§ Exercise goal
According to the page excerpt on solar energy systems for the Arab World, how does the accumulation of greenhouse gases affect the infrared radiation emitted by the earth's surface, and what causes that accumulation? Reply in one or two sentences.

§ Page excerpt

═══

Sustainable Solar Energy Systems: Challenges and Economics for the Arab World

The sun is a hot sphere of gas with an internal temperature of 15 million degrees Celsius, the surface of the sun is at a temperature that is approximately 5500 Kelvin. The total power emitted by the sun is 3.83×10²⁶ W, and the intensity is about 6.33×107 W/m². The solar radiation reaching the earth’s surface, 1367 W/m ² , is reduced by absorption, reflection and scattering of the atmosphere. Solar radiation and its intensity on earth’s surface varies based on latitude and longitude location, time of year, time of day, local atmospheric variations such as vapor, cloud or pollution concentration, and atmospheric effects such as absorption and scattering. All these are crucial factors when considering the optimum design and location for solar powered technologies. This chapter will help us consider where, when and how solar radiation should be harnessed in order to take the greatest advantage of energy reaching the earth’s surface.

The earth’s temperature is determined by the incoming radiation from the sun and the outgoing infrared radiation emitted by the earth. Radiation emitted by the earth is largely dependent on the composition of the earth’s atmosphere. The accumulation of greenhouse gases, due to human activities, in the earth’s atmosphere absorbs infrared radiation emitted by the earth’s surface and keeps it in the atmosphere. With today’s rate of fossil fuel utility, compounds are released into the atmosphere, soil and seas on a daily basis, resulting in significant changes in the atmosphere. In recognition of how damage caused by fossil fuels harms an environment shared by all, the United Nations Framework Convention on Climate Change (UNFCC) put forth the Kyoto Protocol in 1997. Climate change is among the many reasons, which make increased research on and immediate implementation of solar powered technologies not simply a luxury, but a necessity for the future environmental wellbeing of earth. This chapter presents the problem of global warming, its reasons and efforts led by decision makers to seek various approaches to tackle the core of the problem and mitigate its severe environmental, economic and social impacts.

═══

§ Data extracts
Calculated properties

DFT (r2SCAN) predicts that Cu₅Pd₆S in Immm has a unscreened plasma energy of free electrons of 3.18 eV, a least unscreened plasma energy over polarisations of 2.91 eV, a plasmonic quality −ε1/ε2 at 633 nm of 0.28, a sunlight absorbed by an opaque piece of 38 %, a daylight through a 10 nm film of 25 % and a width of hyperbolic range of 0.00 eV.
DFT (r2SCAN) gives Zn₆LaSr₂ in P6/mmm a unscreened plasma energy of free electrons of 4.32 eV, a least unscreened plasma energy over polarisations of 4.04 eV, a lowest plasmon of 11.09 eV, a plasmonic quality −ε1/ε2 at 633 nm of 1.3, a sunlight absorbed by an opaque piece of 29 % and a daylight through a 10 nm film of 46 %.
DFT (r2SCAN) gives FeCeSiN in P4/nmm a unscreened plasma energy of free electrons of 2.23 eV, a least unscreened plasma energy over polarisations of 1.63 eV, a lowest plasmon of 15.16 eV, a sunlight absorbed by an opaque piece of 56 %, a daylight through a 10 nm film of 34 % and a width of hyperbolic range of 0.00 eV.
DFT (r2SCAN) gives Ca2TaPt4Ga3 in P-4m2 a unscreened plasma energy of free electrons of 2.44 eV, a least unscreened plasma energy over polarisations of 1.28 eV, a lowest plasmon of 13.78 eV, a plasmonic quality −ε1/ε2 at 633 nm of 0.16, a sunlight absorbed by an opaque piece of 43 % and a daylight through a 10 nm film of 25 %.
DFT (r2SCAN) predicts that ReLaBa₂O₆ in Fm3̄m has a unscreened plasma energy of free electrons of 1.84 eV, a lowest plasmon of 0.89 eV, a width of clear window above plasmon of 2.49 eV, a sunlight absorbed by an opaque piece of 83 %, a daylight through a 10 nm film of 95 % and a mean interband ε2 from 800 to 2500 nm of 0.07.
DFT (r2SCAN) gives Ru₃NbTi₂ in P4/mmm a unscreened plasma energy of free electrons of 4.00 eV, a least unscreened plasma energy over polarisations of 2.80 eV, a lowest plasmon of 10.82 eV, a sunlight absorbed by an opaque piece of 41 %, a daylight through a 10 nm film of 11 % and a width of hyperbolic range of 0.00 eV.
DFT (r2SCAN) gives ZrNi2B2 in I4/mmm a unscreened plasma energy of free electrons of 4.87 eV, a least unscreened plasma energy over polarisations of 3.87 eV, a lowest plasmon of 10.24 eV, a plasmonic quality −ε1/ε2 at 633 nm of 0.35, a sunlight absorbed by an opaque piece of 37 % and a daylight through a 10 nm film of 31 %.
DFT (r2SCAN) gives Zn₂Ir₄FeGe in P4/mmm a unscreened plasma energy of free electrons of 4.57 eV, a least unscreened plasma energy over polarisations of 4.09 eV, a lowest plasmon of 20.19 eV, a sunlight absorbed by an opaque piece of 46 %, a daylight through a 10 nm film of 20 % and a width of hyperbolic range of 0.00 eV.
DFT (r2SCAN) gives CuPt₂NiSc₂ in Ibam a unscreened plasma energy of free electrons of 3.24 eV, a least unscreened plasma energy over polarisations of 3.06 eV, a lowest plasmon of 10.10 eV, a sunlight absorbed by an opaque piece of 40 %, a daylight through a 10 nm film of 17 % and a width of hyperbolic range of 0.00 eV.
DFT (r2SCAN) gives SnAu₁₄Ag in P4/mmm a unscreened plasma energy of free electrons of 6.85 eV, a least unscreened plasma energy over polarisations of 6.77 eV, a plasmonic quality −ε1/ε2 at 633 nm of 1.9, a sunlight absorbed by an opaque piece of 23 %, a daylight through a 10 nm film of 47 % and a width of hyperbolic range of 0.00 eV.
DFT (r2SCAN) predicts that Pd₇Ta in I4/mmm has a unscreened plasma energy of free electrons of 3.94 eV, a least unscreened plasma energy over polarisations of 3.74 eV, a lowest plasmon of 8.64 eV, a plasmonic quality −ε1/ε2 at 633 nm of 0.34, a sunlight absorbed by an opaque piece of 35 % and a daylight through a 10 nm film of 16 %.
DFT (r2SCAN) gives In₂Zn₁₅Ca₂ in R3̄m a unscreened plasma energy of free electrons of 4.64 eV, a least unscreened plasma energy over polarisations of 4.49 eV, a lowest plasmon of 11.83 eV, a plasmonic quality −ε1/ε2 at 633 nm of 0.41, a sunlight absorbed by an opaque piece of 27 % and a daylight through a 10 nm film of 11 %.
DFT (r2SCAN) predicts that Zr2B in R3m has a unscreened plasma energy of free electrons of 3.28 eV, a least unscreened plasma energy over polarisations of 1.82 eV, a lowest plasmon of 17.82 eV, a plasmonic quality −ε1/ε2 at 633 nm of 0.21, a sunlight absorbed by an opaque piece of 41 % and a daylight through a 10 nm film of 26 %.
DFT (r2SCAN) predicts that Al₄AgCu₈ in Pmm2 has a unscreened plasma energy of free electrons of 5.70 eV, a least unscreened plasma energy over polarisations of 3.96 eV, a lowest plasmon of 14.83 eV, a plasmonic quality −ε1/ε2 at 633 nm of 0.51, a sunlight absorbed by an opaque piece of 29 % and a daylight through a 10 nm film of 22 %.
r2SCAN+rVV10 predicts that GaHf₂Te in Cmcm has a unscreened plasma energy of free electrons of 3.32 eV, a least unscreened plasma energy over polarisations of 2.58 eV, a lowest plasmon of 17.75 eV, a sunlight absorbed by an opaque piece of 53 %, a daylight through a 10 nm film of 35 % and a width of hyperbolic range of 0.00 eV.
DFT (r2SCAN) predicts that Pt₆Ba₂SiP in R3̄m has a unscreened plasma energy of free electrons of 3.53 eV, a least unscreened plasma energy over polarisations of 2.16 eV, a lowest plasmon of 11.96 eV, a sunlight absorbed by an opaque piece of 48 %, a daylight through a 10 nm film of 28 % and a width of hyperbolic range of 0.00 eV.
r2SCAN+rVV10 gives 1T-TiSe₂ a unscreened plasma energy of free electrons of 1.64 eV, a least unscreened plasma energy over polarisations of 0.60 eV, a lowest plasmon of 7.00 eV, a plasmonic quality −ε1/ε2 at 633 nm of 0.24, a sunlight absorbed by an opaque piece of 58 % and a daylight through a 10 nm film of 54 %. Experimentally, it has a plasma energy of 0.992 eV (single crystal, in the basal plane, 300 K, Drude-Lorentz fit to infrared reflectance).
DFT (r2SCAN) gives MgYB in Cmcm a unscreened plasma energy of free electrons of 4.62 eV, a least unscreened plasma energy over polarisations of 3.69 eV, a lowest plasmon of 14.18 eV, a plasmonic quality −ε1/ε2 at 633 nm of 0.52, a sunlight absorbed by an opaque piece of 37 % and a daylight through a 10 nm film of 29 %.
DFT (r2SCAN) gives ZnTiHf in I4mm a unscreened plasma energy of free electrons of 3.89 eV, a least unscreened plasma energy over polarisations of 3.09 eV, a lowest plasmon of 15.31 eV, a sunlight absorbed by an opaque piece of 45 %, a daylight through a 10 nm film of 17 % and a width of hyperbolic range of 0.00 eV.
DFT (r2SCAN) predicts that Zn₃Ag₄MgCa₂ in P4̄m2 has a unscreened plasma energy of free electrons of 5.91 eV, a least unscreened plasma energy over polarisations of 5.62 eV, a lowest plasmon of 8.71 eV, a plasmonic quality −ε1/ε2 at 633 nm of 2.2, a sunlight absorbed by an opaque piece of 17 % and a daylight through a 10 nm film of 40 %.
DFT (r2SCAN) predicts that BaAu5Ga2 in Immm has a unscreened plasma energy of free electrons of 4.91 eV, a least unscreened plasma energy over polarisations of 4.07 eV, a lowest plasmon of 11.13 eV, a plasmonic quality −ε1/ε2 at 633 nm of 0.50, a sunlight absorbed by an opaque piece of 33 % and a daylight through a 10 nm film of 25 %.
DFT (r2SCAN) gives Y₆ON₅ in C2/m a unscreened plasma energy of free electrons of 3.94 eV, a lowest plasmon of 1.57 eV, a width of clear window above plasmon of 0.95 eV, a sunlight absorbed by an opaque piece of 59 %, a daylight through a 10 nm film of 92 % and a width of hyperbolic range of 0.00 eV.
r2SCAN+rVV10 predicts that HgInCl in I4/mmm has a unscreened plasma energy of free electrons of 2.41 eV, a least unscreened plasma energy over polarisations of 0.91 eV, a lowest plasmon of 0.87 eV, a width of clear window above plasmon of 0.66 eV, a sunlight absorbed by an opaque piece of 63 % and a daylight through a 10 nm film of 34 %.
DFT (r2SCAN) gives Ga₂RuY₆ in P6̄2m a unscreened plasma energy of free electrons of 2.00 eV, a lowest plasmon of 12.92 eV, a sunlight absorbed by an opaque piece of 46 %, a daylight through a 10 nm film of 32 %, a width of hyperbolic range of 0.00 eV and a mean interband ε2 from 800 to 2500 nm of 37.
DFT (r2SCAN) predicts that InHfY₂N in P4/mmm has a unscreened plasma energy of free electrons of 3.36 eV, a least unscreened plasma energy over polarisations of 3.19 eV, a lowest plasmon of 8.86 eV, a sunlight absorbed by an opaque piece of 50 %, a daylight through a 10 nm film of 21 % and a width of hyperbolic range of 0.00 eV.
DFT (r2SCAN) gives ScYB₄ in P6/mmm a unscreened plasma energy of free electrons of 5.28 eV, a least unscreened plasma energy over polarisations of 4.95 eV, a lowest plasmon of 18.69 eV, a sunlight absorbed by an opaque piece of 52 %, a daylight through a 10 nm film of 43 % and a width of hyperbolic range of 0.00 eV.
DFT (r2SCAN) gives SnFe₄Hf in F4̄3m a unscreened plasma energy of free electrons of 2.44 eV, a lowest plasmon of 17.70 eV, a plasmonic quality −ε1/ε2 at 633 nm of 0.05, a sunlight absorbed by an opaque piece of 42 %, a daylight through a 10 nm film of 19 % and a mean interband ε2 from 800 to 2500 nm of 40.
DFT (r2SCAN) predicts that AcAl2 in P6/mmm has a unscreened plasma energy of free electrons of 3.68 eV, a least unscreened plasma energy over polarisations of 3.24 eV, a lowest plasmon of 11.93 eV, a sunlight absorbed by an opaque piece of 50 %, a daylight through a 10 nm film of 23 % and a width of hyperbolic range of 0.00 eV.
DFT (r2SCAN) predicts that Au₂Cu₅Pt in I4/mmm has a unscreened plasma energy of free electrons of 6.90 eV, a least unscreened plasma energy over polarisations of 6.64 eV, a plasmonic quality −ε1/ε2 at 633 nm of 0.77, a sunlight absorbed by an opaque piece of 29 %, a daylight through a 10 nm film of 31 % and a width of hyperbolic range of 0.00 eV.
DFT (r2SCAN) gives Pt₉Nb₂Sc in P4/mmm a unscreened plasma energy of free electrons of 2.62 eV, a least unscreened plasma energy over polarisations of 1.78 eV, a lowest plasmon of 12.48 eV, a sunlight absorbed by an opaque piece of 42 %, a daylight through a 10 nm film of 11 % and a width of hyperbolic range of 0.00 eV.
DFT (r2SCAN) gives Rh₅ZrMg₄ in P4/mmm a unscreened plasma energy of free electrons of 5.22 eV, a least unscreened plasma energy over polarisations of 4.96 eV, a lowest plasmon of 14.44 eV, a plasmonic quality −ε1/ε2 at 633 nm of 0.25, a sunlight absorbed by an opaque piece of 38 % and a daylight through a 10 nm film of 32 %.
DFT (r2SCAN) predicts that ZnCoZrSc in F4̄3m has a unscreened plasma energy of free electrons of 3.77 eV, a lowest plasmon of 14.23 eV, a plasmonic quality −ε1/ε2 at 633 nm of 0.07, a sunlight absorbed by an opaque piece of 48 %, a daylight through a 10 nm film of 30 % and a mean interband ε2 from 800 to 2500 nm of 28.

═══

§ Response
Greenhouse gases accumulating in the earth's atmosphere absorb the infrared radiation emitted by the earth's surface and keep it in the atmosphere. This accumulation is due to human activities.